Ocean rocks and sediments
The solid rock, called the basement, that acts as the floor of the deep ocean is different from that of the continents. Earth’s rocky outer crust comes in two varieties, continental and oceanic, that have very different properties and compositions.
Ocean crust is denser, thinner, darker-colored, and contains more of the chemical elements iron and magnesium than continental crust. The basement of the ocean basins is mostly made of black, volcanic rock called basalt. Mid-oceanic ridge volcanoes produce basalt.
The centers of the continents are composed mainly of coarse-grained, light-colored rocks like granite. The blanket of sediment that covers the floors of the abyssal plains is called pelagic ooze.

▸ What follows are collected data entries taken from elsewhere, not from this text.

Relaxed structures from a DFT study of these cases:
- the reaction BuPO3H2 → O2P(OH)Bu* + H* (by O-H scission, with the H going to the surface's N; BuPO3H2 = butylphosphonic acid) on bare TiN(100)
- butylphosphonic acid adsorbed on bare TiN(100)

They can include metastable forms and reference structures, such as a clean host or a free molecule. Learned potentials proposed many of the starting structures, and made any amorphous part.

A slab (C4H11N52O3PTi52), relaxed in r2SCAN+rVV10 with the first 52 atoms held:
123
Lattice="10.77 0 0 0 10.77 0 0 0 30" pbc="T T F"
N 0 0 6
Ti 2.071 0.414 6
N 4.142 0.828 6
Ti 6.214 1.243 6
N 8.285 1.657 6
Ti 10.356 2.071 6
N 1.657 2.485 6
Ti 3.728 2.9 6
N 5.799 3.314 6
Ti 7.87 3.728 6
N 9.942 4.142 6
Ti 1.243 4.557 6
N 3.314 4.971 6
Ti 5.385 5.385 6
N 7.456 5.799 6
Ti 9.527 6.214 6
N 0.828 6.628 6
Ti 2.9 7.042 6
N 4.971 7.456 6
Ti 7.042 7.87 6
N 9.113 8.285 6
Ti 0.414 8.699 6
N 2.485 9.113 6
Ti 4.557 9.527 6
N 6.628 9.942 6
Ti 8.699 10.356 6
Ti 0 0 8.112
N 2.071 0.414 8.112
Ti 4.142 0.828 8.112
N 6.214 1.243 8.112
Ti 8.285 1.657 8.112
N 10.356 2.071 8.112
Ti 1.657 2.485 8.112
N 3.728 2.9 8.112
Ti 5.799 3.314 8.112
N 7.87 3.728 8.112
Ti 9.942 4.142 8.112
N 1.243 4.557 8.112
Ti 3.314 4.971 8.112
N 5.385 5.385 8.112
Ti 7.456 5.799 8.112
N 9.527 6.214 8.112
Ti 0.828 6.628 8.112
N 2.9 7.042 8.112
Ti 4.971 7.456 8.112
N 7.042 7.87 8.112
Ti 9.113 8.285 8.112
N 0.414 8.699 8.112
Ti 2.485 9.113 8.112
N 4.557 9.527 8.112
Ti 6.628 9.942 8.112
N 8.699 10.356 8.112
Ti 2.044 0.434 10.231
N 4.14 0.828 10.238
Ti 6.218 1.243 10.223
N 8.291 1.661 10.244
Ti 10.36 2.072 10.166
Ti 3.709 2.896 10.23
N 5.799 3.314 10.234
Ti 7.896 3.728 10.235
Ti 1.229 4.525 10.236
N 3.31 4.968 10.238
Ti 5.389 5.386 10.21
N 7.457 5.798 10.235
Ti 9.531 6.193 10.227
N 0.828 6.627 10.235
Ti 2.901 7.038 10.212
N 4.97 7.456 10.23
Ti 7.039 7.871 10.212
N 9.113 8.282 10.235
Ti 0.41 8.72 10.226
N 2.483 9.118 10.234
Ti 4.554 9.526 10.212
N 6.632 9.942 10.236
Ti 8.718 10.371 10.235
N 10.767 0.013 10.255
N 1.649 2.482 10.29
N 9.946 4.13 10.26
Ti 4.169 0.807 12.231
Ti 8.167 1.642 12.235
Ti 5.772 3.327 12.226
Ti 3.324 5.001 12.227
Ti 7.431 5.802 12.229
Ti 0.844 6.661 12.219
Ti 4.971 7.459 12.225
Ti 9.098 8.256 12.225
Ti 2.51 9.109 12.224
Ti 6.62 9.919 12.226
N 2.095 0.404 12.324
Ti 9.905 4.265 12.335
N 1.265 4.576 12.337
Ti 0.023 10.642 12.324
N 6.209 1.236 12.401
Ti 1.818 2.499 12.395
N 3.748 2.906 12.413
N 7.851 3.732 12.377
N 5.385 5.395 12.383
N 9.52 6.232 12.399
N 2.909 7.044 12.383
N 7.034 7.869 12.384
N 0.423 8.682 12.401
N 4.56 9.519 12.386
N 8.683 10.344 12.383
N 10.256 2.054 12.682
P 10.615 2.115 14.301
O 0.107 0.285 14.386
O 10.209 3.935 14.391
O 1.345 2.39 14.473
H 0.295 4.347 14.562
H 10.15 10.606 14.828
H 8.709 1.041 15.337
C 9.327 1.907 15.606
H 8.686 2.788 15.599
H 0.744 3.16 16.865
H 10.619 0.85 16.988
C 9.936 1.706 17.001
C 10.677 2.93 17.53
H 10.007 3.796 17.502
H 9.125 1.449 17.691
C 0.423 2.709 18.945
H 1.107 1.858 18.981
H 0.962 3.583 19.314
H 10.373 2.505 19.637

A slab (C4H11N52O3PTi52), relaxed in r2SCAN+rVV10 with the first 52 atoms held:
123
Lattice="10.77 0 0 0 10.77 0 0 0 30" pbc="T T F"
N 0 0 6
Ti 2.071 0.414 6
N 4.142 0.828 6
Ti 6.214 1.243 6
N 8.285 1.657 6
Ti 10.356 2.071 6
N 1.657 2.485 6
Ti 3.728 2.9 6
N 5.799 3.314 6
Ti 7.87 3.728 6
N 9.942 4.142 6
Ti 1.243 4.557 6
N 3.314 4.971 6
Ti 5.385 5.385 6
N 7.456 5.799 6
Ti 9.527 6.214 6
N 0.828 6.628 6
Ti 2.9 7.042 6
N 4.971 7.456 6
Ti 7.042 7.87 6
N 9.113 8.285 6
Ti 0.414 8.699 6
N 2.485 9.113 6
Ti 4.557 9.527 6
N 6.628 9.942 6
Ti 8.699 10.356 6
Ti 0 0 8.112
N 2.071 0.414 8.112
Ti 4.142 0.828 8.112
N 6.214 1.243 8.112
Ti 8.285 1.657 8.112
N 10.356 2.071 8.112
Ti 1.657 2.485 8.112
N 3.728 2.9 8.112
Ti 5.799 3.314 8.112
N 7.87 3.728 8.112
Ti 9.942 4.142 8.112
N 1.243 4.557 8.112
Ti 3.314 4.971 8.112
N 5.385 5.385 8.112
Ti 7.456 5.799 8.112
N 9.527 6.214 8.112
Ti 0.828 6.628 8.112
N 2.9 7.042 8.112
Ti 4.971 7.456 8.112
N 7.042 7.87 8.112
Ti 9.113 8.285 8.112
N 0.414 8.699 8.112
Ti 2.485 9.113 8.112
N 4.557 9.527 8.112
Ti 6.628 9.942 8.112
N 8.699 10.356 8.112
Ti 2.071 0.406 10.227
N 4.143 0.829 10.235
Ti 6.215 1.246 10.218
N 8.285 1.653 10.235
Ti 10.356 2.067 10.227
N 1.658 2.489 10.234
Ti 3.73 2.901 10.216
N 5.8 3.316 10.233
Ti 7.869 3.731 10.217
N 9.94 4.147 10.231
Ti 1.238 4.575 10.23
N 3.312 4.972 10.238
Ti 5.381 5.384 10.214
N 7.459 5.801 10.232
Ti 9.543 6.24 10.236
Ti 2.873 7.04 10.233
N 4.971 7.455 10.236
Ti 7.062 7.874 10.228
Ti 0.406 8.686 10.22
N 2.484 9.11 10.238
Ti 4.556 9.526 10.227
N 6.629 9.943 10.239
Ti 8.709 10.335 10.232
N 0.003 10.766 10.237
N 0.827 6.63 10.273
N 9.116 8.287 10.275
Ti 10.759 0.107 12.22
Ti 4.147 0.848 12.231
Ti 8.266 1.66 12.228
Ti 1.671 2.508 12.227
Ti 5.798 3.314 12.229
Ti 9.929 4.108 12.225
Ti 3.336 4.971 12.234
Ti 7.443 5.776 12.218
Ti 4.995 7.446 12.227
Ti 2.591 9.126 12.221
Ti 6.607 9.956 12.238
N 9.511 6.19 12.323
N 2.077 0.419 12.388
N 6.213 1.249 12.39
N 10.351 2.08 12.398
N 3.735 2.9 12.386
N 7.863 3.727 12.383
N 1.251 4.538 12.391
N 5.383 5.378 12.387
Ti 0.843 6.509 12.371
N 2.911 7.044 12.377
N 7.025 7.862 12.396
Ti 8.991 8.275 12.376
N 0.449 8.745 12.443
N 4.567 9.535 12.404
N 8.697 10.369 12.374
H 0.382 8.697 13.463
O 0.605 6.686 14.47
O 9.278 8.16 14.475
H 10.34 4.137 14.712
H 8.248 5.588 14.733
H 10.143 1.637 15.059
H 8.08 3.099 15.074
P 10.072 7.064 15.156
C 9.012 5.647 15.515
C 9.753 4.318 15.627
C 8.821 3.138 15.882
C 9.569 1.814 15.973
H 8.887 0.972 16.106
H 10.505 4.38 16.421
H 8.485 5.877 16.446
O 10.465 7.54 16.639
H 0.624 7.788 16.679
H 10.27 1.815 16.811
H 8.258 3.316 16.805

Oozes form by the slow, steady accumulation of silica- and calcium-rich remains of microscopic animals and plants that sink to the deep seafloor.
The boundary between deep ocean rock and continental land rock lies beneath massive fans of sediment that form the continental margins. Continental margins, including the continental shelf and slope, are composed of thick stacks of layered sediment that rivers and glaciers have carried from the continental interior.
Some shelves, called carbonate shelves, are composed of the calcium carbonate shells and skeletons of organisms like corals and mollusks. Along many continental margins, continental sediments gradually give way to pelagic oozes at the toe of the continental rise.